Modelling “Triple Contingency”[1]

 

In S. Ó. Tuama (Ed.), Critical Turns in Critical Theory (pp. 165-167).

London/New York: I.B. Tauris Academic Studies.

 

Loet Leydesdorff

Amsterdam School of Communications Research (ASCoR)

 

 

In a previous communication, I specified the mechanism of double contingency in terms of anticipatory systems as follows:

 

x(t) = a (1 - x(t+1)) (1 - x(t+1))

 

The next state of the system is determined by the selective operation of expectations upon each other in a dyadic interaction. The simulations are robust and show that the system can move erratically from the one to the other side.[2] 

 

In Chapter 3 of Soziale Systeme, Luhmann[3] discussed ‘double contingency’ as central to the emergence of social systems. Borrowing the concept from Parsons, he provides it with a completely new solution.
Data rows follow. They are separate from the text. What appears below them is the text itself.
Formula; Symmetry; System; Theory; Defect formation enthalpy ΔHf [eV]
YNi2; Fd-3m; neutral Ni vacancy, Ni-rich regime; ML-DFT-r2SCAN; 1.79
Rb2BiH; Cmcm; neutral Rb vacancy, Rb-rich regime; ML-DFT-r2SCAN; 1.74
Nb2Se3; P21/m; neutral Se vacancy, Se-rich regime; ML-DFT-r2SCAN; 3.15
CaCu2O3; Pmmn; neutral Ca vacancy, Ca-rich; ML-DFT-r2SCAN; 7.61
YNiCuSn2; I-4m2; neutral Sn vacancy, Sn-rich regime; ML-DFT-r2SCAN; 1.75
MgAuPd2; I4/mmm; neutral Pd vacancy, Pd-rich regime; ML-DFT-r2SCAN; 1.14
MgZnSiO4; R-3; neutral O vacancy, O-rich regime; ML-DFT-r2SCAN; 5.61
ZnAg2V4O12; P4/nbm; neutral O vacancy, O-rich regime; ML-DFT-r2SCAN; 3.73
ordered Cd0.5Zn0.5Te; Pna21; neutral Te vacancy, Te-rich regime; ML-DFT-r2SCAN; 2.86
SnSb; Pbca; neutral Sb vacancy, Sb-rich regime; ML-DFT-r2SCAN; 1.39
Co25Si9; P212121; neutral Si vacancy, Si-rich; ML-DFT-r2SCAN; 2.16
Os3Ni2Si3; Cmcm; neutral Si vacancy, Si-rich regime; ML-DFT-r2SCAN; 2.59
Na3Ti3O8; P4mm; neutral O vacancy, O-rich; ML-DFT-r2SCAN; -0.33
MgB2C2; Cmce; neutral C vacancy, C-rich; ML-DFT-r2SCAN; 3.93
Ga2CrN3; Cmc21; neutral N vacancy, N-rich regime; ML-DFT-r2SCAN; 2.13
Zr8C5N3; R-3m; neutral N vacancy, N-rich; ML-DFT-r2SCAN; 3.35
compound & method & remark & predicted E_gap (incl. tail states) [eV] \\
\hline
amorphous Ta58Ti23S19 oxide & ML-HSE & a learned potential made the glass & 4.27 \\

Predictions of a model fitted to DFT for known or invented materials

cubic RbCl(100)/hexagonal Na3P(10-11) heterojunction, fit 3; ML-r2SCAN+rVV10 with HSE06 band edges; ΔEc (RbCl relative to Na3P): 0.89 eV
Estimates, from a fitted model

Columns: ML-estimated forbidden gap [electron volts]; ML-estimated enthalpy of formation ΔH_f [eV per atom]; ML-estimated bulk modulus B [gigapascals]; ML-estimated average atomic volume [Å³]; ML-estimated highest Γ-point phonon frequency [THz]
Mn(CrSe2)2 is 1.13, -0.76, 71, 21, 8.49
Hf₃Cu₄Se₁₄ is 1.00, -0.74, 42.7, 22, 7.57
CeTe₀.₇Se₀.₃F is 1.74, -3.04, 69, 23, 8.67
Fe₇Zn₃YO₁₅ is 1.96, -1.96, 173, 10.9, 20.6
Lu₁.₈Dy₀.₂O₃ is 5.62, -3.89, 157, 14.1, 19.4
Ge3La4Sb2Se15 is 1.48, -1.13, 41.2, 27, 8.30
Cs₁.₄Rb₀.₆W₃SeCl₁₂ is 1.76, -1.31, 17.6, 27, 12.5
BiOBr₀.₇₆I₀.₂₄ is 2.03, -1.14, 42.3, 22, 14.7
In₃Sb₀.₉₂As₀.₀₈P₂ is 0.78, -0.27, 61, 28, 9.40
Cd₀.₀₆Cu₂.₉₄N is 1.28, 0.20, 113, 13.8, 19.0
NBr₃ is 2.75, 0.20, 8.0, 30, 23.8
Sn₃MnLi₂O₈ is 2.74, -2.06, 131, 11.4, 21.4
Cs₂ZrBa₂Se₅ (C2/m, #12) is 2.23, -1.87, 25.6, 36, 7.43
Ba2GaNbO6 is 3.68, -3.02, 159, 13.1, 23.2
NaSb₀.₂P₁.₈H₅O₈ (P2₁/c, #14) is 5.98, -1.79, 29.7, 10.4, 89.5
GaZnCeSi₄N₈ is 3.50, -1.25, 186, 11.3, 31.2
Estimates from a network trained on simulations for known or invented materials:

When Ca3AlP3 [P21/c] is calculated with ML-HSE06 with spin-orbit coupling where it matters, averaged at 300 K, over all directions, the average hole effective mass (HSE06) is 0.95 mₑ.

When K2InAlO4 [I-4] is calculated with ML-r2SCAN+rVV10, the effective hole mass is 4.0 mₑ.

We ran ML-r2SCAN+U+rVV10 on C8H16CrO12 [P-1] and found that its effective hole mass is 16.1 mₑ.

We ran ML-r2SCAN+U on K3NaTi4Tl8F24 [R3m] and found that its effective hole mass is 26.5 mₑ.

When BaLaAgSe2S [Cmcm] is calculated with ML-r2SCAN+rVV10, the effective hole mass is 1.04 mₑ.

We ran ML-r2SCAN+U on K2V3O8 [P-1] and found that its effective hole mass is 8.7 mₑ.

When ZnAl2SiN4 [Pmn21] is calculated with ML-HSE06 with spin-orbit coupling where it matters, averaged at 300 K, over all directions, the average hole effective mass (HSE06) is 1.45 mₑ.

When Li2Ni3SiO6 [C2/m] is calculated with ML-r2SCAN, the effective hole mass is 2.83 mₑ.

When Cs2Rb6Ag3Hg9Cl32 [P21/c] is calculated with ML-r2SCAN+rVV10, the effective hole mass is 6.2 mₑ.

When Sc2Zr2O7 [C2/m] is calculated with ML-r2SCAN, the effective hole mass is 2.74 mₑ.

When SrGaInO4 [P4/nbm] is calculated with ML-r2SCAN+rVV10, the effective hole mass is 2.37 mₑ.

We ran ML-r2SCAN on La2NiTiO6 [P21/c] and found that its effective hole mass is 3.5 mₑ.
Approximate values from a learned model for real and hypothetical materials.

Within ML-r²SCAN with HSE06 band edges, CrSi on Si(001), with segregated Au (remark: this method failed a lab check) is found to have an electron Schottky barrier of 0.68 eV.

CoSi2 on AlGaN2(000-1) was studied in ML-r²SCAN with HSE06 band edges (remark: this method failed a lab check), where its electron Schottky barrier equals 0.74 eV.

Estimates, from a fitted model

# ML-estimated elastic constant C13 [GPa]; ML-estimated volume per atom [Å³ per atom]; ML-estimated rigidity modulus [GPa]; ML-estimated T_m [K]; ML-estimated bulk modulus [GPa]
GaN₀.₉₈O₀.₀₂, 103, 11.45, 116, 2366, 202
InIO₄ (I-4, tetragonal), 26.0, 15.30, 17.8, 934, 34.7
ZnGa₂FeS₅, 37.9, 20.2, 26.3, 1390, 54
In₃.₈₉C₂.₇₉N₀.₂₁, 53, 17.16, 50, 1080, 94
TiGeO₄, 158, 10.06, 97, 1575, 215
Si₂Ir, 172, 15.04, 48.5, 1769, 203
SrAl2Ni2, 51, 18.94, 35.3, 1257, 68
vanadium digermanide, 58, 14.89, 107, 1442, 135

In my opinion, the simulations in terms of expectations accord with this solution. Paul Hartzog[4] sent me a short piece in which he explains Luhmann’s solution in English. It made me aware that Luhmann moves fast in this chapter from ‘double contingency’ towards the emergence of social systems without a specification of the mechanism. (In footnote 12, p. 157, Luhmann warns against Von Foerster’s too fast movement.) According to Luhmann, the social system would ‘emerge’ from double contingency (in the singular!).

 

I guess that a double contingency can go on forever when no third party comes into play. Piet Strydom[5] used the term ‘triple contingency’ for explaining the emergence of a modern communication society in the 16th and 17th century. The third party becomes abstracted as a public. In principle, one could model a triple contingency analogously, using:

 

x(t) = a (1 - x(t+1)) (1 - x(t+1))  (1 - x(t+1))

 

This leads to a cubic equation of x(t+1) as a function of x(t). Cubic equations have analytical solutions.[6]  The solutions may imply i = sqrt(-1), and thus be in the complex domain.

 

For all values of the bifurcation parameter a the system is highly unstable and quickly degenerates into a complex one. One interpretation would be that triple interactions provide a short-term window for organization (decision-making) to step into the system. The relation between interaction and organization would then be conditional for the emergence of the social system.

 

A formulation for organization could be:

 

x(t) = a (1 - x(t)) (1 - x(t+1))  (1 - x(t+1))

 

x(t)/(1 - x(t) = a (1 - x(t+1))(1 - x(t + 1))

 

By replacing [x(t) / (1 - x(t))] with y, the solution is similar to the one for double contingency, but mutatis mutandis:

 

x(t+1) = 1 ± sqrt(x(t)/ (a * (1 - x(t)))

 

This formula is in the simulation as stable as double contingency for values of a ≥ 8, but I don't yet have an analytic solution for this. For lower values of a, the system vanishes. Using an internal degree of freedom, the system might be able to change its value of a endogenously and thus alternate between double contingency and its disappearance.

 

In summary, in the case of a triple contingency, the system can show the behaviour of a window for organization to step in by using three incursive terms (based on expectations), or bring a double contingency to an end by bringing a historical contingency (modelled as a recursive term) into play. Using the internal degree of freedom for changing the value of a, the social system would also be able to generate double contingencies (interactions) endogenously.

 

From entropy statistics, we know that a system with three dynamics can generate a negative entropy in the mutual information among the three (sub)dynamics. (I use this as an indicator of self-organization in other studies.) However, there is still a missing link between the above reasoning and the emergence of a social system as a possibility because the complex system is not yet generated. I suppose that I have to bring the social distribution into play and not write x(t), but Σ_ix_i(t).